There was a discussion the other day (on one of my lists), where someone pointed out that over many years, they had made tape backups, sent them via secured transport, and then paid for high-tech storage. And when they went to restore one of the tapes recently, there was nothing on the tape.
Over the years, I’ve lost count of the number of times I’ve heard stories like this. Long ago, I realized that you must never trust hardware.
There are just too many situations where you can get fooled. I’ll give you a couple of examples. (I have many, many more).
I used to do maintenance on mini-computers at HP in the mid-1980’s. Tape drives were some of the most fascinating pieces of equipment that I used to work on. The capstan-based devices were something, but the high speed vacuum drives were really wonders of engineering.
This shot from the movie Terminator shows one of the tape drives that I’m talking about, and some of our disk drives that were used with those systems:
I loved the way this guy was poring over the tape drive:
No idea what he would have been thinking about when looking at the drive.

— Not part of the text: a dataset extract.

We ran r2SCAN+rVV10 on amorphous Si56Mg39Ti5 oxide (remark: a learned potential made the glass; this method failed its lab check; its conductivities tend to be low) and found that its Allen-Feldman thermal conductivity (100 K) is 0.489 W/(m K), its Allen-Feldman thermal conductivity (150 K) is 0.711 W/(m K), its Allen-Feldman thermal conductivity (200 K) is 0.864 W/(m K), its Allen-Feldman thermal conductivity (250 K) is 0.972 W/(m K), its Allen-Feldman thermal conductivity (400 K) is 1.15 W/(m K) and its Allen-Feldman thermal conductivity (500 K) is 1.21 W/(m K). We ran r2SCAN+rVV10 on amorphous Ti79Pb21 oxide (remark: a learned potential made the glass) and found that its Cahill-Pohl minimum thermal conductivity at 300 K is 0.94 W/(m K), its Cahill-Pohl minimum thermal conductivity at high temperature is 1.1 W/(m K), its longitudinal speed of sound is 5.09 km/s and its transverse speed of sound is 2.62 km/s. When non-crystalline Si:H (19 at.% H, ρ = 2.246 g/cm³) is calculated with r2SCAN+rVV10 (remark: a learned potential made the glass), the harmonic heat capacity (100 K) is 0.306 J/(g K), the harmonic heat capacity (150 K) is 0.475 J/(g K), the harmonic heat capacity (200 K) is 0.610 J/(g K), the harmonic heat capacity (250 K) is 0.710 J/(g K), the harmonic heat capacity (300 K) is 0.781 J/(g K) and the harmonic heat capacity (400 K) is 0.870 J/(g K). We ran r2SCAN+rVV10 on non-crystalline Al-Sr-O (cation ratio Al:Sr = 60:40) (remark: a learned potential made the glass) and found that its harmonic heat capacity (100 K) is 0.242 J/(g K), its harmonic heat capacity (150 K) is 0.355 J/(g K), its harmonic heat capacity (200 K) is 0.445 J/(g K), its harmonic heat capacity (250 K) is 0.516 J/(g K), its harmonic heat capacity (300 K) is 0.571 J/(g K) and its harmonic heat capacity (400 K) is 0.645 J/(g K). When amorphous Ge13P10S40Te37 is calculated with r2SCAN+rVV10 (remark: a learned potential made the glass; the alloy has partly unmixed), the density is 3.95 g/cm³. When non-crystalline (Ge0.61Ti0.39)O2 is calculated with r2SCAN+rVV10 (remark: a learned potential made the glass), the mean Born charge (Ge) is 3.70 e, the mean Born charge (O) is -1.98 e and the mean Born charge (Ti) is 4.45 e. We ran r2SCAN+rVV10 on amorphous Zn55In16Sn15Si14 oxide (remark: a learned potential made the glass) and found that its electronic dielectric constant is 3.82 and its static dielectric constant is 12.5. We ran r2SCAN+rVV10 on non-crystalline Si-Al-Ba-O (cation ratio Si:Al:Ba = 59:24:17) (remark: a learned potential made the glass; this method failed its lab check; its conductivities tend to be low) and found that its Allen-Feldman thermal conductivity (600 K) is 0.902 W/(m K). When non-crystalline Hf-La-Zr-O (cation ratio Hf:La:Zr = 36:34:30) is calculated with r2SCAN with HSE06's shift (remark: a learned potential made the glass), the calculated Tauc gap is 5.313 eV and the refractive index at 633 nm is 2.110. We ran r2SCAN on amorphous Zr73Co27 (remark: a learned potential made the glass) and found that its harmonic heat capacity (100 K) is 0.216 J/(g K), its harmonic heat capacity (150 K) is 0.257 J/(g K), its harmonic heat capacity (200 K) is 0.275 J/(g K), its harmonic heat capacity (250 K) is 0.284 J/(g K), its harmonic heat capacity (300 K) is 0.289 J/(g K) and its harmonic heat capacity (400 K) is 0.294 J/(g K). We ran r2SCAN+rVV10 on non-crystalline Zn-Ga-Si-Sn-O (cation ratio Zn:Ga:Si:Sn = 40:24:21:15) (remark: a learned potential made the glass) and found that its density is 4.838 g/cm³, its Young's modulus is 88.729 GPa, its mean coordination of the cations is 4.480, its mean bond length is 1.913 Å and its formation energy is -2.035 eV/atom. When non-crystalline Al-doped SiO2 (10 cation % Al) is calculated with r2SCAN+rVV10 (remark: a learned potential made the glass), the mean Born charge (Al) is 2.59 e, the mean Born charge (O) is -1.60 e and the mean Born charge (Si) is 3.19 e. When non-crystalline Al21.3B21.3O44.2N13.2 is calculated with r2SCAN with HSE06's shift (remark: a learned potential made the glass), the calculated Tauc gap is 5.633 eV and the refractive index at 633 nm is 1.688. When non-crystalline Sn-Al-In-O (cation ratio Sn:Al:In = 71:15:14) is calculated with r2SCAN (remark: a learned potential made the glass), the static dielectric constant is 14.140. We ran HSE06 on a missing oxygen atom in non-crystalline Ta2O5 (average over sites, Fermi level at the valence band maximum, referenced to the O2 molecule) (remark: this method failed its lab check; a learned potential made the glass) and found that its formation energy (charge +2) is -3.55 eV, its formation energy (charge +1) is 0.81 eV, its formation energy (charge 0) is 5.03 eV, its formation energy (charge -1) is 9.68 eV and its formation energy (charge -2) is 14.35 eV. We ran r2SCAN+rVV10 on non-crystalline arsenic-tellurium-selenium (39 at.% As, 13 at.% Te and 48 at.% Se) (remark: a learned potential made the glass) and found that its density is 4.661 g/cm³, its Young's modulus is 15.755 GPa, its mean coordination is 2.403, its mean bond length is 2.479 Å and its formation energy is -0.003 eV/atom.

But it reminded me of one of the HP tape drives I worked on where the erase head was stuck hard on. That meant that as the tape went through the drive, it first erased it as planned, then wrote to it, then read it back to make sure it was written correctly. All good to that point. But when it got to the end of the tape and rewound, it erased the entire tape.
I also saw a cartridge tape drive that was a multi-track drive. It had a problem where it wasn’t stepping between tracks. So it would write one track, turn around and not step to the next track when it was supposed to, and then write straight back over the same track it just wrote, again and again.
You simply can’t trust hardware. No matter how sophisticated it is, no matter how much error checking it has, etc. there’s always something unplanned that can happen.
Unless you are periodically restoring your data (wherever it’s stored), you have no idea if it’s any good.
And importantly, you need to restore it on another system, not the one that you created the backups on. You don’t want to find out later that the only device that could restore your backups was the one that created them, and it’s now died.
Finally, you need to do a complete rebuild periodically. I’ve seen far too many systems where even when the restore was successful, people find that there was something else that should have been backed up but wasn’t, and they now need it.
Don’t be any of these people. You can get burned.